'Africa' is anything but picture-perfect
Movies as different as "Out of Africa" and countless "Tarzan" epics demonstrate the perennial appeal that Africa holds for Western filmmakers.
If you're going to tell a story with an African setting, though, it's best if you have meaningful ideas that help audiences understand the continent's multifaceted nature in new and useful ways.
"I Dreamed of Africa" fails this test by using the landscapes and inhabitants of Kenya not as subjects of intrinsic interest, but merely as picturesque backdrops for the sort of photogenic white characters that Hollywood almost always turns its attention to.
Based on real events, the story centers on Kuki Gallmann, a European woman who moves from Venice to Kenya with her husband and young son, faces more harrowing challenges than she ever expected, and ultimately decides to spend the rest of her life there despite the daunting experiences it has heaped upon her.

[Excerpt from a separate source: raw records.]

Calculated properties

Task: estimate the PET-OMat-S (machine-learned potential) result for Al2 Ga1 In2 P5 in Cm.
Answer: lowest Γ-point phonon frequency excluding acoustic modes (imaginary reported as negative) 62.81 cm⁻¹

Q: What does vdW-DF2 give for an isolated sheet of Al1 Ga3 Se2 Te2 (remark: doubtful: it includes the strain energy of another functional's geometry)?
A: The ΔE_mix vs. isostructural 2D Al2TeSe and 2D Ga2TeSe is 9.389 meV/atom.

Q: What does PET-OMAD-S (machine-learned potential) give for Ge2 Sb2 Te5 in Cm?
A: The cell volume per atom is 29.8 Å3/atom.

Task: estimate the LDA result for a Si atom occupying an Al lattice site in ordered In0.5Al0.5N in P3m1 (1 in 9).
Answer: unit-cell edge length a 3.272 Å, lattice parameter c 5.444 Å, avg. dopant–NN distance (4 neighbors) 1.813 Å and change in cell volume per atom -0.050 %

Q: What does WC give for the (10-10) facet of hexagonal CdTe (11.9 Å film) (remark: doubtful: it includes the strain energy of another functional's geometry)?
A: The surface energy per unit area is 0.31 J m-2.

Q: What does PBE give for the (11-20) facet of O3-type NaCrS2 (7.1 Å film)?
A: The largest single-site spin moment (m_max) is 2.975 μ_B.

Task: estimate the LDA result for a sheet of 2H-WS2 in P63/mmc (3 layers).
Answer: calculated band gap Eg 1.02 eV
When WS2 (pentalayer, P63/mmc) is measured, the optical gap is 1.42 eV (few layers, 5 layers, photoluminescence).

Q: What does HSE06@PBE give for a neutral Mg-on-Zn antisite defect (site 1 of 2) in ordered Mg0.25Zn0.75O in Amm2 (32-atom cell)?
A: The calculated largest energy gap near the Fermi level is 3.122 eV and the calculated electronic gap between occupied and empty levels is 3.122 eV.
Experiment gives Mg0.25Zn0.75O (alloy, wurtzite, P63mc) a band gap of 3.8 eV (film, 300 K, optical absorption).

Task: estimate the PBEsol result for the (11-20) facet of ordered Mg0.5Zn0.5O in P3m1 (4.9 Å film).
Answer: valence band maximum below the vacuum level 5.62 eV

Task: estimate the PBEsol result for a neutral missing Sb atom in brizziite (NaSbO3) (40-atom cell).
Answer: mean outward displacement of first-shell atoms from the defect site 0.273 Å and largest displacement magnitude among host-lattice atoms 0.398 Å

Task: estimate the PBE result for the (10-10) facet of C1 N1 Ti2 in R-3m (3.5 Å film).
Answer: vacuum work function 3.23 eV

Q: What does revPBE give for ordered Ta0.5Nb0.5C in P4/mmm?
A: The cell volume per atom is 11.4 Å3/atom.

Q: What does PBEsol give for the (0 0 1) facet of pyrite-type CdS2 in Pa-3 (9.4 Å film)?
A: The surface energy per unit area is 0.33 J m-2.

Task: estimate the PW91 result for the (0 0 1) facet of C49 HfSi2 (5.5 Å film) (remark: doubtful: it includes the strain energy of another functional's geometry).
Answer: surface energy per unit area 1.63 J m-2

Q: What does r2SCAN+rVV10 give for the (0 1 0) facet of C1 Cr2 N1 Nb2 in P21/m (7.6 Å film) (remark: doubtful)?
A: The DOS near EF (about ±0.2 eV) is 0.485 states/eV per atom, the spin polarization P close to the Fermi level is 13.36 % and the largest single-site spin moment (m_max) is 2.145 μ_B.

Q: What does LDA give for an In atom occupying an Ag lattice site in Ag1 Ti2 in I4/mmm (1 in 9)?
A: The DOS near EF (about ±0.4 eV) is 0.832 states/eV per atom.

Q: What does LDA give for an isolated sheet of Nb1 S4 W1 in C2/m (2 layers)?
A: The DOS near EF (about ±0.2 eV) is 0.463 states/eV per atom.

Task: estimate the PBE result for the (0 1 0) facet of Bi1 Sb1 Se1 Te2 in Cm (8.5 Å film).
Answer: calculated Eg (direct) 0.522 eV

Task: estimate the PBEsol result for the (1 0 0) facet of Br1 Sb1 Sr1 in Fdd2 (6.2 Å film) (remark: doubtful: the cells may differ in a second way, such as a distortion that only some of them made, so their differences needn't come from the stated change).
Answer: valence band maximum below the vacuum level 4.20 eV

Task: estimate the LDA result for a Se atom occupying a S lattice site in marcasite FeS2 in Pnnm (1 in 16).
Answer: calculated largest energy gap near the Fermi level 0.785 eV and calculated electronic gap between occupied and empty levels 0.785 eV

Task: estimate the MACE-MPA-0 (machine-learned potential) result for C3 Mo2 W1 in P-6m2.
Answer: bulk modulus B 406 GPa

Q: What does SevenNet-0+D3(BJ) (machine-learned potential) give for AlTaO4 in Pbcn?
A: The cell volume per atom is 10.1 Å3/atom.
Experiment gives AlTaO4 (Pbcn) a volume of 10.06 Å³/atom (diffraction).

Task: estimate the PBE result for the (11-20) facet of C3 Nb4 in R3m (4.7 Å film).
Answer: DOS near EF (about ±0.2 eV) 0.650 states/eV per atom

Task: estimate the PBEsol result for the (11-20) facet of Ba1 Hf1 O2 in R3m (7.3 Å film).
Answer: surface energy per unit area 0.16 J m-2

Task: estimate the PBEsol result for a neutral missing C atom (site 3 of 5) in C5 Mo1 Si4 in P3m1 (40-atom cell, from the pure elements).
Answer: E_f 2.92 eV

Q: What does PBE give for a neutral missing Sn atom in C3 Si2 Sn1 in P3m1 (24-atom cell) (remark: doubtful: the moment doesn't fit the electron count, so bands are partly filled on this k-mesh)?
A: The calculated largest energy gap near the Fermi level is 0.269 eV and the calculated electronic gap between occupied and empty levels is 0.000 eV.

Q: What does r²SCAN give for Al1 B1 N2 in Pmc21?
A: The unit-cell edge length a is 2.824 Å, the b is 5.004 Å, the lattice parameter c is 4.553 Å, the mass per unit volume is 3.397 g/cc, the average nearest-neighbor distance is 1.658 Å and the min. internuclear distance is 1.556 Å.

Task: estimate the PBE+D3(BJ) result for As in Cmce.
Answer: mass per unit volume 5.725 g/cc, average nearest-neighbor distance 2.489 Å, unit-cell edge length a 3.749 Å, b 10.83 Å, lattice parameter c 4.283 Å and mean interatomic distance between arsenic and its 3 nearest neighbouring atoms 2.505 Å
When it is measured, the density is 5.577 g/cm³ (arsenolamprite (orthorhombic, black phosphorus type), calculated from X-ray cell, natural mineral) and a = 3.64, b = 11.09, c = 4.46 Å (orthorhombic black-phosphorus type, X-ray diffraction, on the paper's own axes).

Task: estimate the PET-OMat-S (machine-learned potential) result for the (10-10) surface of Pd6GeSi2 in P-62m (17.0 Å film).
Answer: surface energy per unit area 1.33 J m-2

Task: estimate the PBE result for the (11-20) surface of δ-WN in P-6m2 (7.2 Å film).
Answer: average nearest-neighbor distance 2.143 Å, extent of the slab's atomic coordinates along the surface normal 5.609 Å and min. internuclear distance 2.108 Å

Q: What does PBEsol give for the (1 1 0) facet of zinc-blende BP (6.4 Å film)?
A: The electron affinity χ is 5.23 eV.

Task: estimate the PBE result for a neutral Ge-on-Si antisite defect (next to 4 Ge, 3 Nb, 1 Si and 2 W) in Ge1 Nb1 Si3 W1 in Pm (24-atom cell).
Answer: DOS near EF (about ±0.4 eV) 0.268 states/eV per atom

WC predicts that Nb3Ru4Al (space group R-3m) (remark: doubtful: the average over energy may be far from the value at the Fermi level itself, and can even change the other way) has a density of states N(E) averaged over approximately E_F ± 0.2 eV of 0.912 states/eV per atom. GGA-PBEsol predicts that Hf4ZrRh (space group #123) has a density of states N(E) averaged over approximately E_F ± 0.2 eV of 1.018 states/eV per atom, a Hill-averaged shear modulus G_H of 51.30 GPa, a Young's modulus E in the Hill approximation of 135.4 GPa, an elastic stiffness constant C11 of 206.1 GPa, an elastic stiffness constant C12 of 83.00 GPa and an elastic stiffness constant C13 of 102.8 GPa. TASK predicts that LaCuF6 (space group #166) (in the AcCuF6 lattice) has a maximum site-projected spin moment of 1.164 μB. r2SCAN meta-GGA gives CuMoO4 (copper molybdate) (space group #63) a magnetic moment of 0.17 μB/atom. PET-OMAD-S (machine-learned potential) predicts that VZrInAl (space group P4mm) (remark: without LO-TO splitting) has a highest-frequency Γ mode without LO–TO splitting of 326 cm-1. DFT-LDA gives C22H12N2O2S (space group #2) (P = 3 GPa) (remark: doubtful: the cell may not be fully relaxed) an electron effective mass m* of 3.68 m_e. HSE06 hybrid DFT predicts that CsCuO (space group I4/mmm) has a bulk modulus B of 25 GPa. LDA+SOC gives UWN4 (space group #123) (+1.5% (001) biaxial strain) a density of states N(E) averaged over approximately E_F ± 0.2 eV of 0.513 states/eV per atom. DFT-LDA predicts that B2 PdCu (space group Pm-3m) has a bulk modulus B of 213 GPa. PET-OMAD-S (machine-learned potential) predicts that Ba4In (space group #87) has a Hill-averaged shear modulus G_H of 7.36 GPa, a Young's modulus E in the Hill approximation of 17.71 GPa, an elastic stiffness constant C11 of 14.81 GPa, an elastic stiffness constant C12 of 5.83 GPa, an elastic stiffness constant C13 of 6.04 GPa and an elastic stiffness constant C33 of 27.23 GPa. HSE06+D3(BJ) predicts that C10H10Cl4N2Pt (space group #12) (P = 3 GPa) (remark: doubtful) has a m_h* (harmonic average over directions) of 3.895 m_e. rSCAN gives CdGeTeO6 (space group #162) (remark: doubtful: it includes the strain energy of another functional's geometry) an energy relative to the P312 ordering of 232.7 meV/atom. r2SCAN meta-GGA predicts that LiICl2 (space group #194) (P = 2 GPa) has an electron effective mass m* of 0.51 m_e. DFT-LDA gives Y2Co5P2 (space group P4/mmm) a V/N of 13.2 Å^3/atom. DFT-LDA gives B2 MnPd (space group #221) (remark: not the ground state) a magnetic moment of 2.15 μB/atom. r2SCAN meta-GGA gives RaCrS2 (space group P4/nmm) a magnetic moment of 1.00 μB/atom. GGA-PBEsol predicts that Pt2In3 (space group #164) has a V/N of 19.7 Å^3/atom. GGA-PBEsol predicts that MnPdSb4 (space group P2/m) (spins up-up-down-down) (remark: doubtful) has an energy relative to the ferromagnetically initialized state of 11.49 meV per Mn atom. r2SCAN meta-GGA gives SnHg3Se4 (space group #121) (-1% axial strain in the [100] direction) a V/N of 31.6 Å^3/atom. HSE06 hybrid DFT gives La2NTeF (space group #12) (in the La2NSeF lattice) a computed band-gap energy of 2.43 eV. HSE06+BSE predicts that Pb4GaTaO8 (space group #65) has an optical reflectance for 589 nm light of 24.68 % and a refractive index at a wavelength of 589 nm of 2.974. TASK gives Cs2NaIrO6 (space group #225) a computed direct gap E_g,dir of 0.867 eV. GGA-PBEsol predicts that Ga3Al2N4Sb (space group Cm) (+3% biaxial strain in the (001) plane) has a unit-cell parameter a of 11.46 Å, a unit cell dimension b of 3.324 Å, a unit-cell edge length c of 8.372 Å, a mass per unit volume of 5.387 g/cc, a mean nearest-neighbour distance of 2.026 Å and a minimum first-shell distance around N of 1.952 Å. r2SCAN meta-GGA predicts that Si5Te6 (space group #12) (in the Si5Se6 lattice) has a density of states N(E) averaged over approximately E_F ± 0.4 eV of 0.312 states/eV per atom. EAM (force field) predicts that Co2Pt4AuPd (space group P4mm) has an elastic stiffness constant C44 of 68.73 GPa, a Poisson's ratio (Hill) of 0.393, a longitudinal sound velocity v_l (polycrystalline) of 4.120 km/s, a polycrystalline transverse sound velocity of 1.730 km/s and a θ_D from elastic constants of 241.1 K. HSE06 hybrid DFT predicts that TiCoCuZn (space group #216) has a bulk modulus B of 134 GPa. EAM (force field) gives Pt4Al (space group #87) a lowest zone-centre optic mode frequency (negative when imaginary) of 91.75 cm-1. SevenNet-l3i5 (machine-learned potential) gives LaY2Co4In2 (space group C2/m) a V/N of 20.3 Å^3/atom. GGA-PBEsol gives ScAg2BiS4 (space group #10) (remark: without LO-TO splitting) a highest-frequency Γ mode without LO–TO splitting of 271 cm-1. WC predicts that MnRhCoSi (space group #216) (-3% (001) biaxial strain) has a magnetic moment of 1.18 μB/atom. GGA-PBEsol gives Cu2TiSe2Te (space group Imm2) a computed band-gap energy of 0.29 eV. r2SCANh predicts that In2Ge2S7 (space group #227) (P = 8 GPa) (remark: doubtful: the run may have ended in a false, metastable or unconverged electronic or spin state) has a computed direct gap E_g,dir of 0.220 eV.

This is promising material, but the filmmakers focus so exclusively on their attractive heroine, played by Kim Basinger (see interview, page 19) with more commitment than credibility, that the story loses any real connection with Africa beyond its value as a beautiful background and a source of jolting plot twists.
Among many other questions, alert viewers may ask why so few black faces are visible in a region populated mainly by black people - and why they're shoved into the margins of the screen when they do appear, the better to enhance the picture-perfect features of Basinger and company.
Moviegoers looking for exotic scenery and a good cry may find the picture enjoyable.
Others should wait for an African excursion that lives up to its title.
* Rated PG-13; contains scenes of sexuality, violence, and illness.